Can We End the War on Drugs Without Repealing Prohibition?


As Matthew Feeney
noted
this morning, a new report from the London School of
Economics (LSE) criticizes “a militarised and enforcement-led
global ‘war on drugs’ strategy” that “has produced enormous
negative outcomes and collateral damage.” The people who signed
onto the call for reform in the report’s foreword include five
Nobel-winning economists as well as statesmen such as former U.S.
Secretary of State George Shultz (also an economist, and a longtime
critic of the war on drugs), former Polish President Aleksander
Kwasniewski, and former E.U. foreign policy chief Javier Solana.
Like the 2011
report
from the self-appointed Global Commission on Drug
Policy, the LSE report is encouraging as an indicator of opposition
to the status quo. But while the new report is much more
substantive, offering detailed analyses from leading drug policy
experts, it suffers from a similar timidity.
------
• EXERCISE BRIEF
Using the article on ending the war on drugs, decide whether it bears out each of these statements. Reply yes or no to each, and quote the words that settle it.
1. The foreword's signers include five economists who have won a Nobel.
2. Javier Solana is a former Polish President.
3. The LSE report offers less substance than the 2011 report.
------
First-principles data

Within revPBE, NiPdGeSi in Pmn21 is found to have a volume per atom of 14.8 A^3/atom.

TaNb3Se8 in P2/m (+1.5% uniaxial strain along [100]) was studied in GFN1-xTB (tight binding), where its volume per atom equals 18.5 A^3/atom.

Simulation summary

According to MACE-MPA-0 (machine-learned potential), ZnAlAsS (R3m, No. 160) has a lowest zone-center optical phonon frequency (negative if imaginary) of 77.49 1/cm. At the BEEF-vdW level, IrRhAl2 (Cmme) shows a lowest zone-center optical phonon frequency (negative if imaginary) of 23.34 1/cm. At the PET-OMat-S (machine-learned potential) level, Zn4SeTe3 (Cmmm, No. 65) shows a lowest zone-center optical phonon frequency (negative if imaginary) of -69.72 1/cm. According to DFT-PBEsol, CsLiCdS2 (I-4m2, No. 119) has a lowest zone-center optical phonon frequency (negative if imaginary) of 50.92 1/cm, an average electronic part of the relative permittivity of 4.749, a mean phonon thermal conductivity κph at a temperature of 300 K of 1.328 W/(m·K), a lattice thermal conductivity perpendicular to the c axis at 300 K of 1.576 W/(m·K), a c-axis phonon thermal conductivity κph at T = 300 K of 0.831 W/(m·K) and an average κL at 300 K (isotopically pure) of 1.337 W/(m·K).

First-principles data

Compound	Space group	System	Functional	Remark	Result
Bi4Sb2Te9	-	neutral Bi-on-Te antisite (next to 3 Bi) in a sheet, 30-atom cell	PBEsol+D3(BJ)	doubtful	E_vac − EF 5.24 eV
BaSrCoMnO5	No. 47	-	LDA+U	doubtful: it includes the strain energy of another functional's geometry	enthalpy of mixing ΔH_mix from the P4/mmm end members Sr2CoMnO5 and Ba2CoMnO5 -30.15 meV/atom
GeSb2Se4	No. 160	Ga atom occupying a Ge lattice site, 1-in-4 replacement	LDA	doubtful	substitution energy E_sub -0.26 eV
rutile-type PdF2	P42/mnm	(100) surface, 4.8 Å film	vdW-DF-cx	-	E_vac − EF 6.51 eV
In2AlP2Sb	No. 44	neutral P vacancy (next to 2 Al and 2 In), simulation box of 30 atoms	r2SCAN	-	avg. 1NN radial relaxation around the defect (+ outward, − inward) -0.271 Å; maximum atomic displacement in the host lattice 0.646 Å
wurtzite aluminum phosphide	-	neutral F interstitial, aluminum-rich, 36 atoms/cell	PBEsol+D3(BJ)	doubtful: it includes the strain energy of another functional's geometry	defect formation enthalpy ΔHf -2.11 eV
ThRh2	P63/mmc	(10-10) surface, 4.0 Å film	PBEsol	-	N(E) within ~0.2 eV of EF 1.000 states/eV per atom
RbAuO	No. 139	(110) face, slab thickness = 7.0 Å	PBEsol	-	nearest-neighbor distance averaged over all atoms 2.263 Å; film thickness measured between the outermost atomic centers 4.385 Å; shortest interatomic distance 2.022 Å
HfTaC2	No. 123	(110) face, slab thickness = 11.3 Å	PET-OMAD-S (machine-learned potential)	-	γ_surf 1.74 J/m2
ZnPbNP	No. 156	(11-20) face, slab thickness = 7.5 Å	PBEsol	-	nearest-neighbor distance averaged over all atoms 2.105 Å; film thickness measured between the outermost atomic centers 6.721 Å; shortest interatomic distance 1.930 Å
H2CdO2	-	neutral O vacancy in a sheet, 35-atom cell	TPSS	-	calculated max. energy gap near EF 2.723 eV; calculated energy gap between occupied and unoccupied states 2.723 eV
CoNi2Si6	No. 71	(001) face, slab thickness = 5.7 Å	PBEsol	-	γ_surf 1.73 J/m2
ordered AlP0.25As0.75	No. 160	Si atom occupying an Al lattice site (site 1 of 4), +3% (0001) biaxial strain ({111} of the parent cubic lattice), 1 out of 16 replaced	LDA	doubtful: it includes the strain energy of another functional's geometry	substitution energy E_sub 1.66 eV
YScInN3	No. 107	(110) face, slab thickness = 9.4 Å	r2SCAN	-	calculated band gap 1.21 eV
TiSnS3Se	No. 156	neutral Ti-on-Sn antisite defect, 24-atom host supercell, chemical potentials taken from the elemental phases	PET-OMAD-S+D3(BJ) (machine-learned potential)	-	defect formation enthalpy ΔHf -2.22 eV
HfPt3Se8	No. 10	nanosheet, 2 ML	PBE+D3(BJ)	-	E_vac − E_VBM 5.01 eV
ordered W0.5Mo0.5Si2	No. 12	(100) face, slab thickness = 11.7 Å	PBEsol	-	E_vac − EF 4.49 eV
ordered In0.5Ga0.5P	No. 156	(11-20) face, slab thickness = 6.0 Å	PBE+D3	-	electron affinity χ 4.42 eV
ordered Mg0.4Cd0.6Te	No. 8	In atom occupying a Mg lattice site (site 2 of 2), 1-in-6 replacement	r2SCAN	-	substitution energy E_sub 2.05 eV
Pb3Ge8C	No. 6	-	r2SCAN	-	a 7.512 Å; lattice parameter b 4.046 Å; lattice constant c 9.860 Å; lattice angle β of the conventional cell 98.09 degrees
Ti4Al3Si5	No. 8	-	MACE-MPA-0 (machine-learned potential)	-	S-wave velocity of the polycrystalline material 4.767 km s⁻¹; θD from elastic constants 639.8 K
InGa2Sb3	No. 119	-	PBEsol	-	Voigt–Reuss–Hill shear modulus 25.37 GPa; modulus of elasticity (Hill average) 64.69 GPa; elastic constant C11 85.39 GPa; elastic constant C12 22.14 GPa; elastic constant C13 36.22 GPa; elastic constant C33 71.74 GPa
Na2Ga3	I4/mmm	-	PET-MAD-S 1.6 (machine-learned potential)	-	Voigt–Reuss–Hill shear modulus 11.96 GPa; modulus of elasticity (Hill average) 31.96 GPa; elastic constant C11 82.15 GPa; elastic constant C12 17.53 GPa; elastic constant C13 11.35 GPa; elastic constant C33 54.48 GPa
CdGeN2 (cadmium germanium nitride)	No. 156	-	PBEsol	-	a 3.275 Å; lattice constant c 5.775 Å; crystallographic density Dx 6.594 g/cc; nearest-neighbor distance averaged over all atoms 1.924 Å; shortest interatomic distance 1.757 Å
crystal & space group & system & functional & remark & result \\
\hline
LaHS & P6$_3$/mmc & - & r2SCAN & - & volume 18.2 Å³ per atom \\
orthorhombic Ga$_2$Se$_3$ (110) & - & - & r²SCAN+rVV10 & - & surface energy 0.50 J/m² \\
Mg2AlTaO6 & R3 & temperature: 300 & HSE06 & - & lattice thermal conductivity in its best direction at 300 K by the Boltzmann equation in HSE06 7.96 W/(m K); mean lattice thermal conductivity with one isotope of each element at 300 K by the Boltzmann equation in HSE06 7.65 W/(m K); share of the heat-carrying phonons' scattering that is by four-phonon collisions at 300 K by the Boltzmann equation in HSE06 3.6 %; free path beyond which half of the heat is carried at 300 K by the Boltzmann equation in HSE06 66.3 nm; lattice thermal conductivity along a at 300 K by the Boltzmann equation in HSE06 7.96 W/(m K); lattice thermal conductivity along b at 300 K by the Boltzmann equation in HSE06 7.96 W/(m K) \\
MnP-type IrSi & - & - & r2SCAN & - & bulk modulus 227 GPa \\
In$_2$GaO$_4$ & Fd$\bar{3}$m & - & r²SCAN+rVV10, from the optical spectrum & - & plasma energy of the free electrons 3.60 eV \\
Y4ZrRu2N & C2/c & (11-1) surface & r2SCAN & - & surface energy 1.43 J/m² \\
Na$_6$SrCaFe$_4$(PO$_4$)$_6$ & R$\bar{3}$ & - & r²SCAN+U & - & lowest optical vibration 51 cm⁻¹ \\
AlGeO$_3$ & P$\bar{3}$ & - & HSE06 & - & calculated least direct gap 4.61 eV; density 4.28 g/cm³; energy above competing phases 83 meV/atom \\
BaIn$_2$Se$_4$ (011) & Fddd & - & r2SCAN & - & surface energy 0.35 J/m² \\
Cs$_2$OTe$_2$ & Cc & - & r²SCAN+rVV10 & - & volume 38.2 Å³ per atom \\
WSiO$_5$ & Cc & - & r²SCAN+U & - & calculated least direct gap 3.19 eV; calculated band gap with spin-orbit coupling 3.04 eV \\
Cu$_2$BeSiS$_4$ & Pmn2$_1$ & - & r2SCAN & - & volume 16.6 Å³ per atom \\
Ca$_4$(O$_2$)F$_6$ & P6$_3$/mmc & - & r²SCAN+rVV10 & - & volume 13.4 Å³ per atom \\
CaPb$_4$Te$_5$ & I4/m & - & DD-RSH-CAM with spin-orbit coupling & - & calculated band gap 0.83 eV \\
GeSi$_7$ & P$\bar{4}$3m & - & r2SCAN & - & density 2.73 g/cm³; energy above competing phases 4 meV/atom; cohesive energy 4.57 eV/atom \\
K$_3$Li$_2$AlGe$_2$S$_8$ & P1 & - & HSE06 & - & calculated band gap 4.14 eV \\
Hf$_2$Zr$_2$CuAu (102) & P4/mmm & - & r2SCAN & - & surface energy 1.90 J/m² \\
RhVO$_4$ & Pnc2 & - & r²SCAN+U & - & formation energy -1.77 eV per atom \\
Cr$_3$SiB$_4$ & Pmmm & - & r2SCAN & - & largest atomic moment 1.62 μB; magnetisation 0.00 T; size of the spin polarisation at Fermi level 0.00 %; lead of parallel spins over the best other order -45 meV per magnetic atom \\
NaSbSe2 & Fd-3m & - & r²SCAN+rVV10 & - & bulk modulus 44 GPa \\
Ag$_2$Ga$_2$Te$_3$Se & C2 & - & AMSET without the carriers' screening of phonons (r²SCAN's bands fitted to HSE06's, with spin-orbit coupling) & - & Seebeck coefficient with 10¹⁹ electrons per cm³ at 600 K by AMSET -133 μV/K; rate at which polar phonons scatter electrons in the pure crystal at 600 K 29.7 per ps \\
LaGaGeO5 & Pbam & wavelength: 193, thickness: 1200, diameter: 40, bias: 3, gap: HSE06, bands: semilocal & AMSET (on r²SCAN's bands) & - & mobility of electrons in the photodiode 118.9 cm²/(V s); mobility of holes in the photodiode 4.7 cm²/(V s) \\
MoB$_2$S$_4$ & P3m1 & - & the Wannier-Mott model (on r²SCAN's masses and permittivity) & by the Wannier-Mott model & calculated binding energy of the exciton that the optical gap counts 0.11 eV \\
SrSe3 & P-421m & - & r²SCAN+rVV10 & - & volume 25.6 Å³ per atom \\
------
• ANSWER TO THE PROBLEM
1. Yes: "five Nobel-winning economists"
2. No: "former E.U. foreign policy chief Javier Solana"
3. No: "the new report is much more substantive"